Changes to certain APIs require these releases to be breaking, however, most users should not be affected and chances are you can just bump your Compat entries without any additional changes. Flux.jl users will have to wait a little longer though, as the package uses non-public APIs that have changed and requires an update.

Artifacts

CUDA and its dependencies will now be automatically installed using artifacts generated by BinaryBuilder.jl. This greatly improves usability, and only requires a functioning NVIDIA driver:

julia> ENV["JULIA_DEBUG"] = "CUDAnative"

julia> using CUDAnative

julia> CUDAnative.version()
┌ Debug: Trying to use artifacts...
└ @ CUDAnative CUDAnative/src/bindeps.jl:52
┌ Debug: Using CUDA 10.2.89 from an artifact at /depot/artifacts/...
└ @ CUDAnative CUDAnative/src/bindeps.jl:108
v"10.2.89"

Use of a local installation is still possible by setting the environment variable JULIA_CUDA_USE_BINARYBUILDER to false. For more details, refer to the documentation.

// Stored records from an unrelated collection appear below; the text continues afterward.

Computed values

1. WOCl4 (space group I4, no. 79): r2SCAN+rVV10 average on-site force constant of W 554 N/m, average on-site force constant of O 320 N/m, average on-site force constant of Cl 110 N/m
2. AlMoO4 (space group Cmmm): r2SCAN+U average on-site force constant of Al 262 N/m, average on-site force constant of Mo 482 N/m, average on-site force constant of O 255 N/m
3. ErSCl (space group Pmmn, no. 59): r2SCAN+rVV10 average on-site force constant of Er 153 N/m, average on-site force constant of S 125 N/m, average on-site force constant of Cl 71 N/m
4. LaPS4 (space group I4_1/acd, no. 142): r2SCAN+rVV10 average on-site force constant of La 116 N/m, average on-site force constant of P 387 N/m, average on-site force constant of S 150 N/m
5. ordered BaTe0.5S0.5 (space group R-3m, no. 166): r2SCAN+rVV10 average on-site force constant of Ba 65 N/m, average on-site force constant of Te 64 N/m, average on-site force constant of S 52 N/m
6. Mg3Mn2Al18 (space group Fd-3m, no. 227): DFT (r2SCAN) average on-site force constant of Mg 51 N/m, average on-site force constant of Mn 149 N/m, average on-site force constant of Al 105 N/m
7. CsMgH3 (space group R-3m): DFT (r2SCAN) average on-site force constant of Cs 39 N/m, average on-site force constant of Mg 109 N/m, average on-site force constant of H 45 N/m
8. InPO4 (space group Pnma): DFT (r2SCAN) average on-site force constant of In 268 N/m, average on-site force constant of P 1002 N/m, average on-site force constant of O 349 N/m
9. ZnInF6 (space group R-3, no. 148): DFT (r2SCAN) average on-site force constant of Zn 281 N/m, average on-site force constant of In 271 N/m, average on-site force constant of F 104 N/m
10. Sc2CrVO6 (space group R3, no. 146): r2SCAN+U average on-site force constant of Sc 244 N/m, average on-site force constant of Cr 340 N/m, average on-site force constant of V 310 N/m, average on-site force constant of O 203 N/m
11. CaSnS2 (space group P21/m): r2SCAN+rVV10 average on-site force constant of Ca 86 N/m, average on-site force constant of Sn 71 N/m, average on-site force constant of S 82 N/m
12. CaCd2P2 (space group P-3m1): DFT (r2SCAN) average on-site force constant of Ca 60 N/m, average on-site force constant of Cd 79 N/m, average on-site force constant of P 113 N/m
13. Sr4CoNbO8 (space group Cmmm, no. 65): r2SCAN+U average on-site force constant of Sr 121 N/m, average on-site force constant of Co 438 N/m, average on-site force constant of Nb 527 N/m, average on-site force constant of O 188 N/m
14. orthorhombic Mn2B (space group Fddd): DFT (r2SCAN) average on-site force constant of Mn 248 N/m, average on-site force constant of B 177 N/m
15. Zr2FeNiSb2 (space group R3m, no. 160): DFT (r2SCAN) average on-site force constant of Zr 188 N/m, average on-site force constant of Fe 192 N/m, average on-site force constant of Ni 131 N/m, average on-site force constant of Sb 188 N/m
16. Sr3Mo2N6 (space group Imm2, no. 44): DFT (r2SCAN) average on-site force constant of Sr 109 N/m, average on-site force constant of Mo 653 N/m, average on-site force constant of N 229 N/m
17. CoAl4B2O10 (space group P2_1/c, no. 14): r2SCAN+U average on-site force constant of Co 254 N/m, average on-site force constant of Al 329 N/m, average on-site force constant of B 492 N/m, average on-site force constant of O 336 N/m
18. Mg14ZnNiO16 (space group P4/mmm): r2SCAN+U average on-site force constant of Mg 190 N/m, average on-site force constant of Zn 156 N/m, average on-site force constant of Ni 207 N/m, average on-site force constant of O 197 N/m
19. ZnInON (space group Pca2_1, no. 29): DFT (r2SCAN) average on-site force constant of Zn 152 N/m, average on-site force constant of In 252 N/m, average on-site force constant of O 169 N/m, average on-site force constant of N 245 N/m
20. Sr3BiN (space group P6_3/mmc, no. 194): r2SCAN+rVV10 average on-site force constant of Sr 86 N/m, average on-site force constant of Bi 46 N/m, average on-site force constant of N 124 N/m
21. Si2BP (space group I-42d): DFT (r2SCAN) average on-site force constant of Si 260 N/m, average on-site force constant of B 278 N/m, average on-site force constant of P 253 N/m
22. Cu2NiO2 (space group C2/c): r2SCAN+U average on-site force constant of Cu 170 N/m, average on-site force constant of Ni 199 N/m, average on-site force constant of O 239 N/m
23. Al3O3(PO4) (space group R3m, no. 160): DFT (r2SCAN) average on-site force constant of Al 366 N/m, average on-site force constant of P 1104 N/m, average on-site force constant of O 367 N/m
24. Ni3(PO4)2·8H2O (space group C2/m): r2SCAN+U+rVV10 average on-site force constant of Ni 221 N/m, average on-site force constant of H 250 N/m, average on-site force constant of P 989 N/m, average on-site force constant of O 447 N/m
25. Mg(HSO4)2 (space group P2_1/c, no. 14): DFT (r2SCAN) average on-site force constant of Mg 155 N/m, average on-site force constant of H 240 N/m, average on-site force constant of S 1309 N/m, average on-site force constant of O 426 N/m
26. SrAl2O4 (space group P6_3, no. 173): DFT (r2SCAN) average on-site force constant of Sr 103 N/m, average on-site force constant of Al 475 N/m, average on-site force constant of O 272 N/m
27. Ag2MgTiS4 (space group I-4, no. 82): DFT (r2SCAN) average on-site force constant of Ag 44 N/m, average on-site force constant of Mg 103 N/m, average on-site force constant of Ti 271 N/m, average on-site force constant of S 129 N/m
28. CuMnCr4S8 (space group F-43m, no. 216): DFT (r2SCAN) average on-site force constant of Cu 77 N/m, average on-site force constant of Mn 136 N/m, average on-site force constant of Cr 171 N/m, average on-site force constant of S 145 N/m
29. La3Os2O10 (space group C2/m, no. 12): DFT (r2SCAN) average on-site force constant of La 151 N/m, average on-site force constant of Os 712 N/m, average on-site force constant of O 197 N/m
30. MgNiMn3O8 (space group R-3m, no. 166): r2SCAN+U average on-site force constant of Mg 184 N/m, average on-site force constant of Ni 187 N/m, average on-site force constant of Mn 474 N/m, average on-site force constant of O 239 N/m
31. Rh2Sn (space group Pnma, no. 62): DFT (r2SCAN) average on-site force constant of Rh 140 N/m, average on-site force constant of Sn 184 N/m
32. YAuTe2 (space group R3m, no. 160): r2SCAN+rVV10 average on-site force constant of Y 111 N/m, average on-site force constant of Au 76 N/m, average on-site force constant of Te 90 N/m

Relevant PRs: CUDAnative.jl#492 and CuArrays.jl#490

Method redefinitions

CUDAnative 3.0 now fully supports method redefinitions, commonly referred to as Julia issue #265, and makes it possible to use interactive programming tools like Revise.jl:

julia> child() = 0
julia> parent() = (@cuprintln(child()); return)
julia> @cuda parent()
0

julia> parent() = (@cuprintln(child() + 1); return)
julia> @cuda parent()
1


julia> child() = 1
julia> @cuda parent()
2

Relevant PRs: CUDAnative.jl#581

Experimental: Multitasking and multithreading

With CUDAnative 3.0 and CuArrays 2.0 you can now use Julia tasks and threads to organize your code. In combination with CUDA streams, this makes it possible to execute kernels and other GPU operations in parallel:

@sync begin
    function my_expensive_kernel()
        return
    end
    @async @cuda stream=CuStream() my_expensive_kernel()
    @async @cuda stream=CuStream() my_expensive_kernel()
end

Every task, whether it runs on a separate thread or not, can work with a different device, as well as independently work with CUDA libraries like CUBLAS and CUFFT.

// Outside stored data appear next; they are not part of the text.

Calculations on C9H19O4PSi (space group P2_1) with r²SCAN+rVV10 yield an electric field gradient (EFG) V_zz at silicon nuclei of 3.36 ×10²¹ V/m², an EFG asymmetry parameter η at the Si site of 0.14, an electric field gradient (EFG) V_zz at phosphorus nuclei of -5.47 ×10²¹ V/m² and an EFG asymmetry parameter η at the P site of 0.68.
Calculations on CsLaSnI6 (space group P312) with r²SCAN + SOC yield a SOC-induced valence-band spin splitting of 56 meV and a conduction-band spin splitting of 57 meV.
Calculations on MgHfZr2 (space group R-3m) with r2SCAN yield a heat of formation of 0.06 eV/atom.
With r2SCAN, we obtain for Ca6AuIn5 (space group Cmmm) a ρλ along the worst axis of 16.5 ×10⁻¹⁶ Ω m².
With r²SCAN+rVV10, we obtain for Ag4Sn2Se5 (space group R-3m) a Se 4p-band center vs. E_F (occupied states) of -3.09 eV.
With r2SCAN, we obtain for Cu3OF5 (space group Pc) an energy above the convex hull of 73 meV per atom, a cohesive energy E_c of 3.65 eV/atom and a calculated density of 5.14 g/cc.
With r2SCAN, we obtain for SrMgSn3 (space group I-4m2) a G of 4.8 GPa, a Young modulus of 13.9 GPa, a Poisson ratio of 0.44, a calculated density of 5.22 g/cc, an inverse volume compressibility of 37.7 GPa and a universal anisotropy index A^U of 2.6.
With r²SCAN+rVV10, we obtain for Ba4TeS3 (space group Cmmm) an electron effective mass for density of states calculations of 0.88 m0, a N_c at 300 K of 2.1e+19 cm^-3, a spacing of the two lowest CBs of 0.01 eV, a hole effective mass m_h* of 0.74 m0, a hole density-of-states effective mass of 0.97 m0 and an effective density of states in the valence band at 300 K of 2.4e+19 cm^-3.
Calculations on NiZn4 (space group I4/m) with r2SCAN yield a Zn quadrupolar coupling magnitude of 8.00 MHz and a highest NQR transition frequency for Zn of 2.14 MHz.
Calculations on C20H20Cl2N4PtS4 (space group P-1) with r²SCAN+rVV10 yield a stiffness matrix element C44 of 6.4 GPa, a stiffness matrix element C55 of 1.5 GPa, a stiffness matrix element C66 of 5.8 GPa, a stiffness matrix element C14 of 1.5 GPa, a stiffness matrix element C15 of -1.3 GPa and a stiffness matrix element C16 of 3.3 GPa.
With r2SCAN, we obtain for Mo2Ga3Al4 (space group C2/m) an ε_2 at 0.5 eV excluding the intraband (Drude) term of 18, an ε_2 at 0.75 eV excluding the intraband (Drude) term of 17, an ε_2 at 1 eV excluding the intraband (Drude) term of 18, an ε_2 at 1.25 eV excluding the intraband (Drude) term of 19, an ε_2 at 1.5 eV excluding the intraband (Drude) term of 23 and an ε_2 at 2 eV excluding the intraband (Drude) term of 18.
Calculations on La8Sn3Sb3 (space group C2) with r²SCAN+rVV10 yield a K_0 of 53 GPa.
With r2SCAN, we obtain for Y2MoCoSi2C (space group Cm) a volume-normalised absorption cross-section of a small spherical particle in water over 400–700 nm of 14 μm²/μm³ and a volume-normalised absorption cross-section of a small spherical particle in water over 700–1350 nm of 5.2 μm²/μm³.
Calculations on Co4RuAl5 (space group P4/mmm) with r2SCAN yield a volume of 11.8 Å3/atom.
Calculations on CuMg2GaSe4 (space group I-42m) with r2SCAN yield an avg. Bader vol. (Cu) of 16.2 Å^3, an avg. Bader vol. (Mg) of 6.8 Å^3, an avg. Bader vol. (Ga) of 14.8 Å^3 and an avg. Bader vol. (Se) of 36.9 Å^3.
Calculations on NaBeInCl4 (space group P2_1/m) with r²SCAN+rVV10 shifted to the HSE06 gap yield a direct optical absorption onset E_onset at 1 μm⁻¹ of 4.86 eV, a calculated onset energy in excess of the band gap E_g of 0.35 eV, a direct optical absorption onset E_onset at 10 μm⁻¹ of 4.94 eV, a direct absorption coefficient at 589 nm of 0.00 per μm and an ideal solar cell efficiency for a 0.5 μm thick absorber with direct absorption only of 0.0 %.
Calculations on KCdZn2(BO3)2F (space group P-31c) with r2SCAN yield an avg. Bader vol. (K) of 19.7 Å^3, an avg. Bader vol. (Cd) of 13.9 Å^3, an avg. Bader vol. (Zn) of 10.5 Å^3, an avg. Bader vol. (B) of 1.7 Å^3, an avg. Bader vol. (O) of 14.8 Å^3 and an avg. Bader vol. (F) of 16.0 Å^3.
Calculations on SrY4Se6 (space group Cmcm) with r²SCAN+rVV10 yield a d_NN(Y–Se) of 2.77 Å and a d_NN(Sr–Se) of 3.03 Å.
Calculations on Pb4SnSe5 (space group R-3m) with HSE06 yield a calculated band gap of 0.47 eV.
With HSE06, we obtain for Tl4CePu3S8 (space group R-3m) a calculated band gap of 2.36 eV.
Calculations on Nb3VMo4 (space group Pmmm) with r2SCAN yield a volume-normalised absorption cross-section of a small spherical particle in water over 400–700 nm of 11 μm²/μm³ and a volume-normalised absorption cross-section of a small spherical particle in water over 700–1350 nm of 3.8 μm²/μm³.
Calculations on La2Mg3Pd2 (space group C2/m) with r2SCAN yield a stiffness matrix element C11 of 99.4 GPa, a stiffness matrix element C12 of 51.5 GPa, a stiffness matrix element C13 of 36.5 GPa, a stiffness matrix element C22 of 79.3 GPa, a stiffness matrix element C23 of 51.8 GPa and a stiffness matrix element C33 of 76.1 GPa.
With r2SCAN, we obtain for Ca2Pd2Sn3 (space group C2/m) a d_NN(Pd–Sn) of 2.72 Å and a d_NN(Ca–Pd) of 3.05 Å.
With r²SCAN+rVV10, we obtain for Hg2RuBr8 (space group P-1) an abs(m_spin) on Ru (SOC) of 1.27 Bohr magnetons.
Calculations on PrAsTe (space group Pnma) with r²SCAN+rVV10 yield a G of 42.4 GPa, a Young modulus of 105 GPa, a Poisson ratio of 0.24, a calculated density of 6.89 g/cc, an inverse volume compressibility of 66.9 GPa and a universal anisotropy index A^U of 0.31.
Calculations on CrV2Se6 (space group C2/m) with r²SCAN+rVV10 yield a ρλ along the worst axis of 699 ×10⁻¹⁶ Ω m².
Calculations on MoBr2Cl2 (space group C2/m) with r²SCAN+U+rVV10 yield a magnetic moment per atom of 0.00 μ_B/atom.
With r2SCAN, we obtain for Y2MgRh4Ge3 (space group P-4m2) a wavelength at the reflectance minimum of 600 nm and a reflectance R(λ_dip) of 48 %.
With r²SCAN+rVV10, we obtain for CsSm2CuSe4 (space group Cmcm) a volume of 27.9 Å3/atom. When CsSm2CuSe4 (Cmcm) is measured, the volume is 27.88 Å³/atom (diffraction).
With r2SCAN, we obtain for CaFeNiAs2 (space group I-4m2) an arsenic 4p occupation number per atom of 4.1 and an As 4p-band center vs. E_F (occupied states) of -4.07 eV.
Calculations on Cr2ZrO8 (space group Pmn2_1) with r²SCAN + SOC yield a SOC-induced valence-band spin splitting of 0.00 meV and a conduction-band spin splitting of 13 meV.
Calculations on MgFePd4Ga2 (space group P4/mmm) with r2SCAN yield an avg. Bader vol. (Mg) of 5.2 Å^3, an avg. Bader vol. (Fe) of 10.8 Å^3, an avg. Bader vol. (Pd) of 18.5 Å^3 and an avg. Bader vol. (Ga) of 13.1 Å^3.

Note that this support is experimental, and lacks certain features to be fully effective. For one, the CuArrays memory allocator is not device-aware, and it is currently not possible to configure the CUDA stream for operations like map or broadcast.

Relevant PRs: CUDAnative.jl#609 and CuArrays.jl#645

Minor changes

GPU kernels are now name-mangled like C++, which offers better integration with NVIDIA tools (CUDAnative.jl#559).

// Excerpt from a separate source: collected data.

UCo$_3$B$_2$ (#191) was studied in DFT (r2SCAN), where its states at the Fermi level per eV per atom of its element (U 6d) equals 0.11, its states at the Fermi level per eV per atom of its element (U 5f) equals 0.86, its states at the Fermi level per eV per atom of its element (Co 3d) equals 0.37 and its states at the Fermi level per eV per atom of its element (B 2p) equals 0.10.
Within DFT (r2SCAN), Cu$_3$OF$_5$ (#4) is found to have a states at the Fermi level per eV per atom of its element (Cu 3d) of 0.25, a states at the Fermi level per eV per atom of its element (O 2p) of 0.19 and a states at the Fermi level per eV per atom of its element (F 2p) of 0.044.
Mg$_6$IrAu$_5$ (#65) was studied in DFT (r2SCAN), where its states at the Fermi level per eV per atom of its element (Ir 5d) equals 0.63 and its states at the Fermi level per eV per atom of its element (Au 5d) equals 0.057.
Within DFT (r2SCAN), Ba$_3$Zn$_2$In$_3$ (#63) is found to have a states at the Fermi level per eV per atom of its element (Ba 5d) of 0.70, a states at the Fermi level per eV per atom of its element (Zn 3d) of 0.012, a states at the Fermi level per eV per atom of its element (In 5s) of 0.029 and a states at the Fermi level per eV per atom of its element (In 5p) of 0.88.
Mn4GaC2 (Cmcm) was studied in DFT (r2SCAN), where its states at the Fermi level per eV per atom of its element (Mn 3d) equals 0.48, its states at the Fermi level per eV per atom of its element (Ga 4s) equals 0.021, its states at the Fermi level per eV per atom of its element (Ga 4p) equals 0.21 and its states at the Fermi level per eV per atom of its element (C 2p) equals 0.16.
MoPdPt (Pnma) was studied in DFT (r2SCAN), where its states at the Fermi level per eV per atom of its element (Mo 4d) equals 1.05, its states at the Fermi level per eV per atom of its element (Pd 4d) equals 0.30 and its states at the Fermi level per eV per atom of its element (Pt 5d) equals 0.39.
Within r2SCAN+rVV10, La4SbAsTe2 (P2/m) is found to have a states at the Fermi level per eV per atom of its element (La 5d) of 0.67, a states at the Fermi level per eV per atom of its element (La 4f) of 0.11, a states at the Fermi level per eV per atom of its element (Sb 5s) of 0.002, a states at the Fermi level per eV per atom of its element (Sb 5p) of 0.080, a states at the Fermi level per eV per atom of its element (As 4s) of 0.002 and a states at the Fermi level per eV per atom of its element (As 4p) of 0.056.
Within DFT (r2SCAN), MgMn$_4$Sn$_6$ (#121) is found to have a states at the Fermi level per eV per atom of its element (Mn 3d) of 0.61, a states at the Fermi level per eV per atom of its element (Sn 5s) of 0.045 and a states at the Fermi level per eV per atom of its element (Sn 5p) of 0.27.
ordered Hf$_{0.5}$Ti$_{0.5}$NbC$_2$ (#10) was studied in DFT (r2SCAN), where its states at the Fermi level per eV per atom of its element (Hf 5d) equals 0.21, its states at the Fermi level per eV per atom of its element (Ti 3d) equals 0.44, its states at the Fermi level per eV per atom of its element (Nb 4d) equals 0.53 and its states at the Fermi level per eV per atom of its element (C 2p) equals 0.16.
Within DFT (r2SCAN), YMgNi$_4$Sn$_2$ (#166) is found to have a states at the Fermi level per eV per atom of its element (Y 4d) of 0.77, a states at the Fermi level per eV per atom of its element (Ni 3d) of 0.65, a states at the Fermi level per eV per atom of its element (Sn 5s) of 0.041 and a states at the Fermi level per eV per atom of its element (Sn 5p) of 0.44.
Ca4InSnN2 (Amm2) was studied in DFT (r2SCAN), where its states at the Fermi level per eV per atom of its element (Ca 3d) equals 0.083, its states at the Fermi level per eV per atom of its element (In 5s) equals 0.063, its states at the Fermi level per eV per atom of its element (In 5p) equals 0.33, its states at the Fermi level per eV per atom of its element (Sn 5s) equals 0.029, its states at the Fermi level per eV per atom of its element (Sn 5p) equals 0.52 and its states at the Fermi level per eV per atom of its element (N 2p) equals 0.12.
Within DFT (r2SCAN), Y$_3$AuAl$_3$Sn$_2$ (#189) is found to have a states at the Fermi level per eV per atom of its element (Y 4d) of 0.70, a states at the Fermi level per eV per atom of its element (Au 5d) of 0.17, a states at the Fermi level per eV per atom of its element (Al 3p) of 0.24, a states at the Fermi level per eV per atom of its element (Sn 5s) of 0.027 and a states at the Fermi level per eV per atom of its element (Sn 5p) of 0.24.
Ni$_5$Ga$_3$Sn$_2$ (#63) was studied in DFT (r2SCAN), where its states at the Fermi level per eV per atom of its element (Ni 3d) equals 0.45, its states at the Fermi level per eV per atom of its element (Ga 4s) equals 0.037, its states at the Fermi level per eV per atom of its element (Ga 4p) equals 0.21, its states at the Fermi level per eV per atom of its element (Sn 5s) equals 0.040 and its states at the Fermi level per eV per atom of its element (Sn 5p) equals 0.26.
Within DFT (r2SCAN), ZrMoAl (#74) is found to have a states at the Fermi level per eV per atom of its element (Zr 4d) of 1.23, a states at the Fermi level per eV per atom of its element (Mo 4d) of 0.85 and a states at the Fermi level per eV per atom of its element (Al 3p) of 0.18.
Within DFT (r2SCAN), NdCoSi (#129) is found to have a states at the Fermi level per eV per atom of its element (Nd 5d) of 0.40, a states at the Fermi level per eV per atom of its element (Co 3d) of 0.30 and a states at the Fermi level per eV per atom of its element (Si 3p) of 0.19.
Within DFT (r2SCAN), ScNi$_2$Sb$_2$ (#129) is found to have a states at the Fermi level per eV per atom of its element (Sc 3d) of 0.55, a states at the Fermi level per eV per atom of its element (Ni 3d) of 0.50, a states at the Fermi level per eV per atom of its element (Sb 5s) of 0.050 and a states at the Fermi level per eV per atom of its element (Sb 5p) of 0.29.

A better N-dimensional mapreducedim! kernel, properly integrating with all Base interfaces (CuArrays.jl#602 and GPUArrays#246).

A CuIterator type for batching arrays to the GPU (by @jrevels, CuArrays.jl#467).

Integration with Base's 5-arg mul! (by @haampie, CuArrays.jl#641 and GPUArrays#253).

Integration with Cthulhu.jl for interactive inspection of generated code (CUDAnative.jl#597).

Known issues

With a release as big as this one there's bound to be some bugs, e.g., with the installation of artifacts on exotic systems, or due to the many changes to make the libraries thread-safe. If you need absolute stability, please wait for a point release.

There are also some known issues. CUDAnative is currently not compatible with Julia 1.5 due to Base compiler changes (julia#34993), the new mapreducedim! kernel appears to be slower in some cases (CuArrays.jl#611), and there are some remaining thread-safety issues when using the non-default memory pool (CuArrays.jl#647).